Trestman was impressed with the leadership that Clausen displayed as a rookie and how he dealt with adversity.
"He stood up tall through a lot of tough times in Carolina and gained the respect of his teammates and the team there with the way he handled himself in a very difficult year," Trestman said. "He went through a lot of adversity. Jimmy started out a rough go. He was put into a starting position. He was knocked all over the place, took a lot of hits, and continued to stand tall and try to help his football team win. That's only going to help him."
After sitting out last season with a shoulder injury he sustained in the Panthers' preseason finale, Clausen signed with the Bears June 5. At a disadvantage due to his late arrival, Clausen made up for lost time by spending nights and weekends with his playbook.
"I studied really hard when I first got here," Clausen said. "I was playing catch-up and I was playing catch-up when I was back home getting ready for training camp. I grasped the offense pretty well, but I'm still a long ways away from where I want to get to."
Digesting the terminology in the Bears offense was the most difficult challenge.
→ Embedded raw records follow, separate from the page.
Computed values

Ge3Si2C (space group Imm2), (100) surface, 5.5 Å film | r2SCAN | surface energy: 1.30 J/m²
Hg2STe (space group P3m1, #156), (11-20) face, 4.4 Å thick | MACE-MPA-0 (machine-learned potential) | surface energy: 0.04 J/m²
InSb, (110) face, 14.1 Å thick | PET-MAD-S 1.6 (machine-learned potential) | surface energy: 0.47 J/m²
NiFe (space group P-6m2, #187), (11-20) face, 8.6 Å thick | PBE (remark: doubtful: it includes the strain energy of another functional's geometry) | surface energy: 2.55 J/m²
CdHgTe2 (space group P3m1, #156), (11-20) face, 4.6 Å thick | optB86b-vdW (remark: doubtful: it includes the strain energy of another functional's geometry) | surface energy: 0.26 J/m²
In2Sn (space group C2/m, #12), (010) face, 6.7 Å thick | PET-MAD-S 1.6 (machine-learned potential) | surface energy: 0.33 J/m²
FeB-type TiB, (001) face, 6.8 Å thick | PBEsol | surface energy: 3.40 J/m²
dhcp Co (space group P6_3/mmc, #194), (10-10) face, 6.5 Å thick | r2SCAN (remark: doubtful: it includes the strain energy of another functional's geometry) | surface energy: 2.44 J/m² [experiment: Co (Fm-3m): mean surface energy 2.282 J/m² (high temperature, near melting point)]
Si2C (space group Fd-3m, #227), (001) face, 8.1 Å thick | non-SCC DFTB (tight binding) | surface energy: 0.53 J/m²
rock-salt RbBr (space group Fm-3m), (001) surface, 6.8 Å film | PBEsol | surface energy: 0.10 J/m²
Li3Al2GaO6 (space group C2/m, #12), (010) face, 8.5 Å thick | PET-OMat-S (machine-learned potential) | surface energy: 1.83 J/m²
SiO2 (space group I-4, #82), (110) face, 6.3 Å thick | PBE | surface energy: 1.58 J/m² [experiment: SiO2 (phase not stated): mean surface energy 0.287 J/m² (surface free energy in vacuo)]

DFT results

r2SCAN+rVV10 run on freestanding (-111)-oriented monoclinic HfO2 (P21/c) thin film with a thickness of 5 cation layers, 1 HCl adsorbed on each surface per 44 Å² cell (remark: not checked against measurements; sensitive to the arrangement of H; the k-mesh can miss a band edge) finished: ionisation energy (mean of both faces) = 7.25 eV, electron affinity averaged over both surfaces = 2.75 eV, calculated energy band gap (counting any surface states) = 4.50 eV
r2SCAN+rVV10 run on free-standing (100) slab of polar orthorhombic (Pca21) ZrO2 with 6 cation layers, top and bottom surfaces each with 1 adsorbed NH3 per 26 Å² cell, polar direction c (remark: the same calculation in HSE06 missed its lab check; sensitive to the arrangement of H; the k-mesh can miss a band edge) finished: ionization energy from the bulk VBM averaged over both surfaces = 6.69 eV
DFT results

We ran HSE06+D3(BJ) on Br3 Cl1 H3 I2 La3 [Cm] and found that its calculated electronic band gap is 4.53 eV.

Calculated properties

BaZrTe3 [Pnma, #62] by HSE06 (remark: k-mesh untested) => lattice contribution to the a-axis thermal conductivity at room temperature (HSE06 + BTE) 0.84 W/m·K, phononic thermal conductivity κ_ph parallel to the crystallographic b axis at room temperature from the BTE at the HSE06 level 1.99 W/m·K, component of the lattice thermal conductivity tensor along c at room temperature (DFT-HSE06, BTE) 0.68 W/m·K, isotropic average of κ_l at room temperature in the absence of isotopic disorder (HSE06 Boltzmann transport calculation) 1.18 W/m·K, lattice thermal conductivity along the most conductive direction at room temperature from the Boltzmann transport equation with HSE06 1.99 W/m·K
Ti4TaIr [C2/m, #12] by r²SCAN => E_f -0.4 eV atom⁻¹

## tetragonal intermetallic HfPd5Cu2 (I4/mmm)
PBEsol results
remark: without LO-TO splitting
highest zone-center phonon frequency: 227 cm-1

Computed values

Within r2SCAN with semicore states, an O atom (bonded to 2 In and 1 Ga at 1.91 to 2.12 Å) in InGaZnO4 (amorphous, low density, 4.75 g/cm³) (defect-free quenched configuration #8) (remark: such values missed their lab check; a learned potential made the glass) is found to have a C_Q (e²qQ/h) of ¹⁷O of 5.98 MHz. Within HSE06 on r2SCAN geometries, an O atom (bonded to 2 In and 1 Ga; 3.59 Å from the defect) at interstitial H (charge -1; as H on metal; nearest metals In at 1.8 Å, In at 2.0 Å, Ga at 2.8 Å, In at 3.0 Å and In at 3.6 Å) in amorphous InGaO_x (In/Ga = 1/2) (remark: such values missed their lab check; a learned potential made the glass; usually not the lowest form at this charge; includes a lasting rearrangement of the glass) is found to have a C_Q (e²qQ/h) of ¹⁷O of 5.18 MHz. An O atom (bonded to 3 In and 1 Zn; 3.50 Å from the defect) at interstitial H (charge +1; as a hydroxyl; nearest metals In at 2.5 Å, In at 2.7 Å, In at 2.7 Å, Zn at 2.8 Å and Zn at 3.0 Å) in amorphous In-Ga-Zn oxide (In:Ga:Zn = 5:1:6) was studied in r2SCAN (remark: such values missed their lab check; a learned potential made the glass), where its C_Q (e²qQ/h) of ¹⁷O equals 2.25 MHz and its EFG tensor asymmetry equals 0.24. Within LAK on r2SCAN geometries, an O atom (bonded to 4 In; 3.53 Å from the defect) at an O vacancy (charge +2; the missing O was bonded to 4 In; nearest metals In at 1.9 Å, In at 2.3 Å, In at 2.6 Å, In at 2.8 Å and In at 3.0 Å) in amorphous In2O3 (remark: such values missed their lab check; a learned potential made the glass) is found to have a C_Q (e²qQ/h) of ¹⁷O of -1.88 MHz.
Compound, Symmetry, Case, Method, Remark, Result
Sr3MgV2O9, "P-3m1, trigonal", "Si substitutional on vanadium (Si_V), substituted fraction x = 1/6", r2SCAN, -, net spin moment of the cell 1 μB; largest spin moment on one atom 0.149 μB
Ru2IrCo, "P-6m2, hexagonal", "Pt substitutional on Co (Pt_Co), 25% Pt-doped", mTASK, doubtful, net spin moment of the cell 6.657 μB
1. MgTi2O4 (Fd-3m), +2% biaxial strain in the (110) plane: PBEsol+DMFT largest persistent d-electron local moment in the paramagnet 0.618 μ_B, highest instantaneous on-site magnetic moment of the d electrons 1.404 μ_B, m*/m_band 1.888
DFT results

Sr$_2$VInAl$_2$S$_8$ (No. 111)
functional: r2SCAN
K$_0$: 37 GPa

ScRuCo$_2$C (No. 123)
functional: r2SCAN
K$_0$: 202 GPa

Ba$_2$Au$_5$Ag$_5$ (No. 47)
functional: PBEsol
K$_0$: 86 GPa

MoPtNi$_2$ (No. 139)
functional: PET-OMat-S (machine-learned potential)
K$_0$: 236 GPa

TaNbIn (I4mm)
functional: PBEsol
K$_0$: 151 GPa

Y$_2$FeAl$_2$Ga$_4$ (No. 139)
functional: MACE-MPA-0 (machine-learned potential)
K$_0$: 77 GPa

Pd6Pt2ZnCd3 (I4mm)
functional: PET-OMat-S (machine-learned potential)
K$_0$: 140 GPa

NiPt$_3$Ag$_2$Cu$_2$Al$_8$ (No. 42)
functional: EAM (force field)
K$_0$: 105 GPa

WPt4 (I4/m)
functional: EAM (force field)
K$_0$: 222 GPa

HgZn$_2$S$_2$Te (No. 156)
functional: Stillinger-Weber (force field)
K$_0$: 91 GPa

BaAgHgGa$_3$ (No. 194)
functional: PBEsol
K$_0$: 58 GPa

Ba$_2$SrCaS$_4$ (No. 65)
functional: r2SCAN
K$_0$: 49 GPa

LuCuO$_2$ (No. 166)
functional: MACE-MPA-0 (machine-learned potential)
K$_0$: 130 GPa

MoCo$_2$Al (No. 123)
functional: PET-OMat-S (machine-learned potential)
K$_0$: 207 GPa

SbTeSe (No. 2)
functional: PBEsol
remark: doubtful: the k-mesh, or the interpolation on it, may be too coarse
K$_0$: 23 GPa

PtPdTe4 (C2/m)
functional: PBEsol
K$_0$: 68 GPa

Li$_8$ZnCdN$_4$ (No. 10)
functional: PBEsol
K$_0$: 68 GPa

Pb4STeSe2 (P21/m, No. 11)
functional: PET-OMAD-S (machine-learned potential)
K$_0$: 47 GPa

AgHg$_2$BSe$_4$ (No. 82)
functional: r2SCAN
K$_0$: 61 GPa

HfNb$_2$AlC$_2$ (No. 194)
functional: PET-OMat-S (machine-learned potential)
K$_0$: 184 GPa

V$_4$Ni$_2$P$_3$ (No. 38)
functional: MACE-MPA-0 (machine-learned potential)
K$_0$: 191 GPa

Ta$_3$MnRu$_2$ (No. 123)
functional: PBEsol
K$_0$: 265 GPa

Na$_2$YScSe$_4$ (No. 10)
functional: PBEsol
K$_0$: 44 GPa

TiCoGe (No. 62)
functional: PET-OMat-S (machine-learned potential)
K$_0$: 156 GPa

Mg2SeI2 (P-3m1)
functional: SevenNet-l3i5+D3(BJ) (machine-learned potential)
K$_0$: 21 GPa

Zr2Te3Se (Cm)
functional: r2SCAN
K$_0$: 51 GPa

Yb$_3$AgHg$_2$Ge$_3$ (No. 38)
functional: MACE-MPA-0 (machine-learned potential)
K$_0$: 58 GPa

Fr4NaAg3S4 (C2/m)
functional: PET-MAD-S 1.6+D3(BJ) (machine-learned potential)
K$_0$: 15 GPa

GaAl4N2As3 (R3m)
functional: PET-OMAD-S (machine-learned potential)
K$_0$: 88 GPa

Pb3Hg3SeTe4S (Cm)
functional: PET-OMAD-S (machine-learned potential)
K$_0$: 29 GPa

Sr$_2$Y$_2$Au$_2$SeS$_5$ (No. 6)
functional: PET-OMAD-S (machine-learned potential)
K$_0$: 55 GPa

AuGaTe$_2$ (No. 122)
functional: r2SCAN
K$_0$: 54 GPa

"Concepts are the same since high school and college until now," Clausen said. "But learning a whole different language in a month-and-a-half is pretty tough. I've just got to grind it out every day; spending hours studying, going over flash cards, just trying to memorize formations and plays and concepts and get all the old stuff out of my head and get this stuff ingrained."
Trestman credits Clausen's work ethic with helping him make a smooth transition.
"He's worked very hard to get in this place," Trestman said. "He came in here and really worked hard to learn this offense; spent a lot of time. He's extremely detailed. I think that really helped him get up to speed quickly to be part of this competition with Jordan."
Clausen doesn't intend to stop working so hard just because the Bears released his main competition for the backup position behind Jay Cutler. He knows that anything can happen in the NFL.
"It's good that the coaches have the confidence in me to name me the No. 2 behind Jay. But we've got a long ways to go. With free agency and the waiver wire and trades and this that, there's so much going on in the league you've just got to keep going out and competing each and every day. You have clarity that you're the No. 2 guy [for now]. But it doesn't change my mindset."